RMLio / rmlmapper-java

The RMLMapper executes RML rules to generate high quality Linked Data from multiple originally (semi-)structured data sources
http://rml.io
MIT License
146 stars 61 forks source link

JoinCondition not working properly when working with references #186

Open johndoe888 opened 2 years ago

johndoe888 commented 2 years ago

In my XML shown below there are references from /A1/B2/C1REF/@pid to /A1/B1/C1/@id

<?xml version="1.0" encoding="UTF-8"?>

<A1 name="A1">
  <B1 name="B1">
    <C1 id="C11" name="C11"/>
    <C1 id="C12" name="C12"/>
  </B1>
  <B2 name="B21">
    <C1REF pid="C11"/>
    <C1REF pid="C12"/>
  </B2>
  <B2 name="B22">
    <C1REF pid="C12"/>
  </B2>
</A1>

In my mapping the references are added with a join condition (last paragraph) :

@prefix rr: <http://www.w3.org/ns/r2rml#>.
@prefix rml: <http://semweb.mmlab.be/ns/rml#>.
@prefix ex: <http://example.com/ns#>.
@prefix ql: <http://semweb.mmlab.be/ns/ql#>.
@prefix transit: <http://vocab.org/transit/terms/>.
@prefix xsd: <http://www.w3.org/2001/XMLSchema#>.
@prefix rdfs: <http://www.w3.org/2000/01/rdf-schema#>.

@base <http://example.com/data/>.

<#A1> a rr:TriplesMap;
  rml:logicalSource [
    rml:source "./test.xml" ;
    rml:iterator "/A1";
    rml:referenceFormulation ql:XPath;
  ];

  rr:subjectMap [
    rr:template "http://example.com/data/{/A1/@name}";
    rr:class ex:A1
  ];

  rr:predicateObjectMap [
    rr:predicate ex:contains;
    rr:objectMap [
      rr:parentTriplesMap <#B1>;
    ];
  ].

<#B1> a rr:TriplesMap;
  rml:logicalSource [
    rml:source "./test.xml" ;
    rml:iterator "/A1/B1";
    rml:referenceFormulation ql:XPath;
  ];

  rr:subjectMap [
    rr:template "http://example.com/data/{/A1/@name}/{@name}";
    rr:class ex:B1
  ];

  rr:predicateObjectMap [
    rr:predicate ex:contains;
    rr:objectMap [
      rr:parentTriplesMap <#C1>;
    ];
  ].

<#C1> a rr:TriplesMap;
  rml:logicalSource [
    rml:source "./test.xml" ;
    rml:iterator "/A1/B1/C1";
    rml:referenceFormulation ql:XPath;
  ];

  rr:subjectMap [
    rr:template "http://example.com/data/{/A1/@name}/{../@name}/{@name}";
    rr:class ex:C1
  ].

<#B2> a rr:TriplesMap;
  rml:logicalSource [
    rml:source "./test.xml" ;
    rml:iterator "/A1/B2";
    rml:referenceFormulation ql:XPath;
  ];

  rr:subjectMap [
    rr:template "http://example.com/data/{/A1/@name}/{@name}";
    rr:class ex:B2
  ];

  rr:predicateObjectMap [
    rr:predicate ex:contains;
    rr:objectMap [
      rr:parentTriplesMap <#C1>;
      rr:joinCondition [
        rr:parent "@id";
        rr:child "C1REF/@pid";
      ];
    ];
  ].

This does not work if there are multiple references beneath a <B1> tag, because the equal condition executed in the background will look like the following (snippet).

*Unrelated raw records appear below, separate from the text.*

Simulation summary

With HSE06, with r2SCAN's spin-orbit correction, we obtain for monoclinic HgGaAlGeAs₄ [Pc] a computed band gap energy Eg of the photodiode material of 0.82 eV.
With HSE06, with r2SCAN's spin-orbit correction, we obtain for CdSe [Pa-3] (wavelength: 630, thickness: 500, diameter: 5, bias: 0, gap: HSE06, bands: semilocal) a computed band gap energy Eg of the photodiode material of 0.76 eV.
Calculations on orthorhombic HgZn₂Te₃ [Imm2] (wavelength: 670, thickness: 2500, diameter: 30, bias: 5, gap: HSE06, bands: hse06) with HSE06, with r2SCAN's spin-orbit correction yield a computed band gap energy Eg of the photodiode material of 1.04 eV.
With HSE06, with r2SCAN's spin-orbit correction and a shift set by hand, we obtain for rhombohedral CaSnN₂ [R3̄m] (wavelength: 355, thickness: 2000, diameter: 50, bias: 3, gap: HSE06, bands: semilocal, electron mobility: 240, hole mobility: 68, shift: 0.3) (remark: with an input set by hand) a computed band gap energy Eg of the photodiode material of 3.15 eV.
Calculations on monoclinic BaSrBiInO₆ [P2₁] (wavelength: 580, thickness: 500, diameter: 5, bias: 0, gap: HSE06, bands: semilocal, shift: -0.62) with HSE06, with r2SCAN's spin-orbit correction and a shift set by hand (remark: with an input set by hand) yield a computed band gap energy Eg of the photodiode material of 1.24 eV.
Calculations on orthorhombic Bi₂MoO₆ [Aea2] with HSE06, with r2SCAN's spin-orbit correction yield a computed band gap energy Eg of the photodiode material of 3.49 eV.
Calculations on Be2SeS [Pmn21] (wavelength: 248, thickness: 2000, diameter: 50, bias: 3, gap: HSE06, bands: semilocal) with HSE06, with r2SCAN's spin-orbit correction yield a computed band gap energy Eg of the photodiode material of 3.42 eV.
Calculations on tetragonal AgZn₂InS₄ [I4̄] (wavelength: 405, thickness: 500, diameter: 20, bias: 1.2, gap: HSE06, bands: semilocal) with HSE06, with r2SCAN's spin-orbit correction yield a computed band gap energy Eg of the photodiode material of 2.09 eV.
Calculations on trigonal Ba₃CaMg₅Bi₆ [P31m] (wavelength: 980, thickness: 1000, diameter: 20, bias: 1, gap: HSE06, bands: hse06) with HSE06, with r2SCAN's spin-orbit correction yield a computed band gap energy Eg of the photodiode material of 0.59 eV.
Calculations on Sc3GaO6 [R-3] with HSE06, with r2SCAN's spin-orbit correction yield a computed band gap energy Eg of the photodiode material of 6.26 eV.
With HSE06, with r2SCAN's spin-orbit correction, we obtain for orthorhombic Pd₂P₃S [Pbcn] a computed band gap energy Eg of the photodiode material of 1.38 eV.
Calculations on rhombohedral SnGe₂N₄ [R3̄m] (wavelength: 355, thickness: 2000, diameter: 50, bias: 3, gap: HSE06, bands: semilocal, electron mobility: 294) with HSE06, with r2SCAN's spin-orbit correction (remark: with an input set by hand) yield a computed band gap energy Eg of the photodiode material of 3.06 eV.
Calculations on orthorhombic In₃Ga₄Sb₃Te₆ [F222] (wavelength: 850, thickness: 800, diameter: 10, bias: 2.8, gap: HSE06, bands: hse06) with HSE06, with r2SCAN's spin-orbit correction yield a computed band gap energy Eg of the photodiode material of 0.71 eV.
With HSE06, with r2SCAN's spin-orbit correction, we obtain for CaIr2P2 [P3221] a computed band gap energy Eg of the photodiode material of 0.58 eV.
With HSE06, with r2SCAN's spin-orbit correction, we obtain for beta′-molybdenum(VI) oxide (wavelength: 355, thickness: 2000, diameter: 50, bias: 3, gap: HSE06, bands: semilocal) a computed band gap energy Eg of the photodiode material of 2.75 eV.
With HSE06, with r2SCAN's spin-orbit correction, we obtain for monoclinic PbSn₉O₂₀ [P2/m] (wavelength: 355, thickness: 2000, diameter: 50, bias: 3, gap: HSE06, bands: semilocal) a computed band gap energy Eg of the photodiode material of 2.48 eV.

It checks for equality of [C11] and [C12] with [C11, C12], which of course does not work.

    Line 1075: 15:26:04.741 [main] DEBUG b.u.i.k.functions.agent.AgentImpl   .execute(34) - Executing function 'http://example.com/idlab/function/equal' with arguments '('http://users.ugent.be/~bjdmeest/function/grel.ttl#valueParameter' -> '[C11]')('http://users.ugent.be/~bjdmeest/function/grel.ttl#valueParameter2' -> '[C11, C12]')'
    Line 1084: 15:26:04.741 [main] DEBUG b.u.i.k.functions.agent.AgentImpl   .execute(34) - Executing function 'http://example.com/idlab/function/equal' with arguments '('http://users.ugent.be/~bjdmeest/function/grel.ttl#valueParameter' -> '[C12]')('http://users.ugent.be/~bjdmeest/function/grel.ttl#valueParameter2' -> '[C11, C12]')'
    Line 1087: 15:26:04.741 [main] DEBUG b.u.i.k.functions.agent.AgentImpl   .execute(34) - Executing function 'http://example.com/idlab/function/equal' with arguments '('http://users.ugent.be/~bjdmeest/function/grel.ttl#valueParameter' -> '[C11]')('http://users.ugent.be/~bjdmeest/function/grel.ttl#valueParameter2' -> '[C12]')'

Is this a bug? How can I go around this behavior if this is not a bug?